New results from the CMS Collaboration at CERN’s Large Hadron Collider demonstrate for the first time that top quarks are produced in nucleus-nucleus collisions. The results open the path to study in a new and unique way the extreme state of matter that is thought to have existed shortly after the Big Bang.
With a mass at around 170 times that of the proton, the top quark is the heaviest known elementary particle.
First observed in proton-antiproton collisions at the Tevatron collider 25 years ago, this particle is also a unique and potentially very powerful tool to understand the inner content of nuclear matter.
The creation of a particle-antiparticle pair of such a massive quark requires for a large amount of kinetic energy to be converted into mass through a single, elementary interaction.
Quarks and gluons inside protons and neutrons have a very large spread in energy. Therefore, only a tiny fraction of their collisions pass the threshold energy required for top quark production to occur.
This means that, by selecting events containing top quarks, one is implicitly studying only the most energetic elementary collisions. As a consequence of the Heisenberg principle, these collisions probe the smallest space-time distances.
The top quark’s large mass also results in it decaying faster than any other known quark.
While the average lifetime of a top quark is of the order of a yoctosecond (10-24 s), the lifetime of its sibling, the bottom quark, is of the order of a picosecond (10-12 s).
This matters because a yoctosecond is still hundreds of times shorter than the time required for quantum chromodynamic (QCD) processes to take place.

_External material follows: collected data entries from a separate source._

Relaxed structures: ZnS

In ZnS, one S atom in 24 (site 4 of 4) was replaced by Br or Sb. All runs used one cell of 48 atoms, in which the atoms and the lattice relaxed.

Br substituting for S (site 4 of 4) in ZnS (P63mc), 1 in 24, relaxed in PBEsol (VASP):
{"group": "P31m", "cell": {"a": 6.604, "c": 24.985}, "sites": [["Br", "1a", 0, 0, 0.3428], ["S", "1a", 0, 0, 0.7203], ["S", "1a", 0, 0, 0.9677], ["S", "2b", "1/3", "2/3", 0.3422], ["S", "2b", "1/3", "2/3", 0.7202], ["S", "2b", "1/3", "2/3", 0.9679], ["S", "3c", 0, 0.3321, 0.0915], ["S", "3c", 0, 0.3331, 0.5964], ["S", "3c", 0, 0.6624, 0.2156], ["S", "3c", 0, 0.6666, 0.8442], ["S", "3c", 0, 0.6671, 0.4719], ["Zn", "1a", 0, 0, 0.2366], ["Zn", "1a", 0, 0, 0.6275], ["Zn", "1a", 0, 0, 0.8745], ["Zn", "2b", "1/3", "2/3", 0.2472], ["Zn", "2b", "1/3", "2/3", 0.6274], ["Zn", "2b", "1/3", "2/3", 0.8747], ["Zn", "3c", 0, 0.3331, 0.9979], ["Zn", "3c", 0, 0.3346, 0.5039], ["Zn", "3c", 0, 0.631, 0.3807], ["Zn", "3c", 0, 0.6646, 0.1212], ["Zn", "3c", 0, 0.6666, 0.751]]}

Sb substituting for S (site 4 of 4) in ZnS (P63mc), 1 in 24, spin-polarized, relaxed in PBEsol (VASP):
{"group": "P31m", "cell": {"a": 6.58, "c": 25.026}, "sites": [["S", "1a", 0, 0, 0.7205], ["S", "1a", 0, 0, 0.9669], ["S", "2b", "1/3", "2/3", 0.3432], ["S", "2b", "1/3", "2/3", 0.7198], ["S", "2b", "1/3", "2/3", 0.9674], ["S", "3c", 0, 0.3306, 0.0907], ["S", "3c", 0, 0.332, 0.5966], ["S", "3c", 0, 0.6606, 0.2141], ["S", "3c", 0, 0.6618, 0.473], ["S", "3c", 0, 0.6662, 0.8438], ["Sb", "1a", 0, 0, 0.3413], ["Zn", "1a", 0, 0, 0.2407], ["Zn", "1a", 0, 0, 0.628], ["Zn", "1a", 0, 0, 0.8743], ["Zn", "2b", "1/3", "2/3", 0.2477], ["Zn", "2b", "1/3", "2/3", 0.627], ["Zn", "2b", "1/3", "2/3", 0.8748], ["Zn", "3c", 0, 0.3302, 0.5039], ["Zn", "3c", 0, 0.3326, 0.998], ["Zn", "3c", 0, 0.6429, 0.3807], ["Zn", "3c", 0, 0.6627, 0.1215], ["Zn", "3c", 0, 0.666, 0.751]]}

These QCD processes include hadronization, which ‘dresses’ all other quarks until the final state only contains color-neutral particles, where color is the QCD equivalent of charge.
Additional examples are the formation, expansion and cooling of the quark-gluon plasma, which are each estimated to require a timescale of the order of 10-22 s.

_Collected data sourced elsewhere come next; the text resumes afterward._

V -9.997 -5.345 -5.399
V -0.983 -3.555 -5.438
O -10.401 -7.135 -4.971
O -3.446 -7.098 -4.964
O -1.344 -5.326 -4.967
O -3.493 -3.556 -4.978
Ag -6.887 -7.107 -4.883
O -10.285 -3.556 -4.923
Ag -6.867 -3.564 -4.869
O -3.418 0.001 -4.938
V -3.771 -5.335 -4.43
V -3.755 -1.774 -4.422
O -5.423 -5.374 -4.184
O -5.406 -1.727 -4.177
O -10.018 -5.465 -3.323
O -1.062 -3.582 -3.346
O -8.087 -7.239 -2.865
O -3.079 -1.803 -2.892
O -7.835 -3.558 -2.796
V -0.737 -1.853 -2.787
Ag -6.752 -5.348 -2.034
O -5.583 -3.567 -0.892
Ag -3.505 -1.819 -0.713

Zr in place of one V atom (Ag16O48V15Zr, charge +1, atomic moments summing to 1.9 μB), loosely relaxed in r2SCAN:
80
Lattice="-9.0528 -5.3292 0.0014 -7.0296 1.7764 -7.7507 2.0232 -7.1055 -7.7521" pbc="T T T"
V -10.971 -8.888 -14.718
O -12.664 -8.891 -14.61
O -6.312 -5.316 -13.423
V -7.968 -5.318 -13.197
O -10.439 -8.89 -12.66
O -8.3 -7.074 -12.707
Ag -13.915 -8.868 -12.636
Ag -4.841 -7.103 -12.626
V -10.786 -10.667 -12.152
V -10.777 -7.099 -12.149
O -12.429 -7.116 -11.888
O -3.377 -5.333 -11.888
O -7.945 -8.766 -11.066
O -8.048 -5.295 -11.087
O -10.133 -3.542 -10.653
O -10.068 -10.676 -10.605
O -10.069 -7.075 -10.63
V -7.728 -7.024 -10.554
O -6.016 -6.997 -10.633
V -7.778 -3.543 -10.573
O -6.076 -3.536 -10.648
Zr -7.81 -10.668 -10.419
Ag -4.771 -8.895 -9.755
Ag -13.757 -7.114 -9.812
Ag -4.719 -5.319 -9.808
O -8.021 -7.037 -8.884
O -8.068 -3.531 -8.906
O -8.031 -0.058 -8.892
O -3.741 -7.225 -8.703
O -12.788 -5.224 -8.691
O -3.776 -3.562 -8.705
Ag -10.497 -7.058 -8.466
Ag -10.536 -3.506 -8.469
O -8.067 -10.677 -8.445
Ag -1.404 -5.3 -8.415
Ag -7.028 -5.322 -7.755
Ag -7.017 -1.772 -7.756
Ag -6.972 -8.893 -7.716
Ag -16.015 -3.555 -7.709
V -4.033 -7.136 -7.026
O -1.633 -7.104 -7.006
V -13.073 -5.317 -7.011
O -10.7 -5.326 -6.986
V -4.067 -3.56 -7.031
O -1.673 -3.539 -7.013
O -5.747 -7.191 -6.928
O -5.781 -3.554 -6.921
O -10.634 -1.773 -6.946
O -5.74 0.075 -6.922
O -3.79 -5.349 -6.621
O -3.787 -1.761 -6.603
O -3.686 -8.885 -6.528
O -12.741 -3.565 -6.489
O -8.361 -8.866 -5.696
O -8.344 -5.374 -5.7
O -8.289 -1.756 -5.651
V -0.96 -3.554 -5.458
V -9.992 -5.348 -5.43
V -9.943 -1.762 -5.389
O -10.382 -7.134 -4.984
O -3.466 -7.097 -4.964
O -1.323 -5.323 -4.968
O -3.515 -3.56 -4.985
Ag -6.88 -7.112 -4.884
O -10.285 -3.556 -4.933
Ag -6.89 -3.564 -4.887
O -3.442 -0.009 -4.933
V -3.795 -5.336 -4.42
V -3.777 -1.785 -4.404
O -5.454 -5.363 -4.156
O -5.432 -1.746 -4.136
O -1.027 -3.568 -3.355
O -9.987 -5.457 -3.345
O -8.042 -7.198 -2.88
O -3.074 -1.809 -2.89
O -7.79 -3.577 -2.802
V -0.704 -1.847 -2.81
Ag -6.802 -5.341 -1.991
O -5.647 -3.596 -0.884
Ag -3.477 -1.79 -0.712

Zr in place of one V atom (Ag16O48V15Zr, atomic moments summing to 1 μB), loosely relaxed in r2SCAN:
80
Lattice="-9.0528 -5.3292 0.0014 -7.0296 1.7764 -7.7507 2.0232 -7.1055 -7.7521" pbc="T T T"
Ag -13.987 -10.654 -15.441
V -10.954 -8.886 -14.725
O -12.649 -8.894 -14.622
O -6.322 -5.318 -13.401
V -7.978 -5.321 -13.187
O -10.442 -8.886 -12.668
O -8.316 -7.075 -12.702
Ag -13.917 -8.869 -12.642
Ag -4.841 -7.11 -12.622
V -10.779 -10.667 -12.162
V -10.778 -7.093 -12.163
O -12.434 -7.107 -11.917
O -3.374 -5.339 -11.91
O -7.971 -8.764 -11.065
O -8.062 -5.294 -11.082
O -10.128 -3.539 -10.653
O -6.085 -3.543 -10.651
O -10.077 -10.67 -10.614
O -10.092 -7.071 -10.636
O -6.036 -6.991 -10.614
V -7.786 -3.546 -10.563
V -7.74 -7.03 -10.543
Zr -7.787 -10.672 -10.413
Ag -4.725 -8.913 -9.77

Therefore, unlike the other quarks, the top quark decays before such processes can occur. It can also decay within the quark-gluon plasma itself. This decay produces other quarks that experience intense interaction with the quark-gluon plasma.
From the above reasons, top quarks can provide insights into the highest energy collisions. They also enable physicists to study how the quarks produced from top quark decay experience a ‘quench’ in their energies through interactions with quark-gluon plasma.“Faster-moving top quarks provide later-time snapshots,” said Dr. Guilherme Milhano, a physicist at CERN.“By assembling snapshots taken with top quarks at a range of different speeds, we hope that it will eventually be possible to create a movie of the quark-gluon plasma’s evolution.”
“The new CMS result represents the very first step down that road.”
The CMS collaboration saw evidence of top quarks in a large data sample from lead-lead collisions at an energy of 5.02 TeV.
The researchers searched for collisions producing a top quark and a top antiquark.
These quarks decay very quickly into a W boson and a bottom quark, which in turn also decay very rapidly into other particles.
The scientists looked for the particular case in which the final decay products are charged leptons (electrons or their heavier cousins muons) and ‘jets’ of multiple particles originating from bottom quarks.
After isolating and counting these top-antitop collision events, they estimated the probability for lead-lead collisions to produce top-antitop pairs via charged leptons and bottom quarks.
The result has a statistical significance of about four standard deviations, so it doesn’t yet cross the threshold of five standard deviations that is required to claim observation of top-quark production.
But it represents significant evidence of the process — there’s only a 0.003% chance that the result is a statistical fluke.
What’s more, the result is consistent with theoretical predictions, as well as with extrapolations from previous measurements of the probability in proton-proton collisions at the same collision energy.
“Our result demonstrates the capability of the CMS experiment to perform top-quark studies in the complex environment of heavy-nuclei collisions,” said CMS physicist Dr. Georgios Krintiras, a postdoctoral researcher at the University of Kansas.“And it’s the first stepping stone in using the top quark as a new and powerful probe of the quark-gluon plasma.”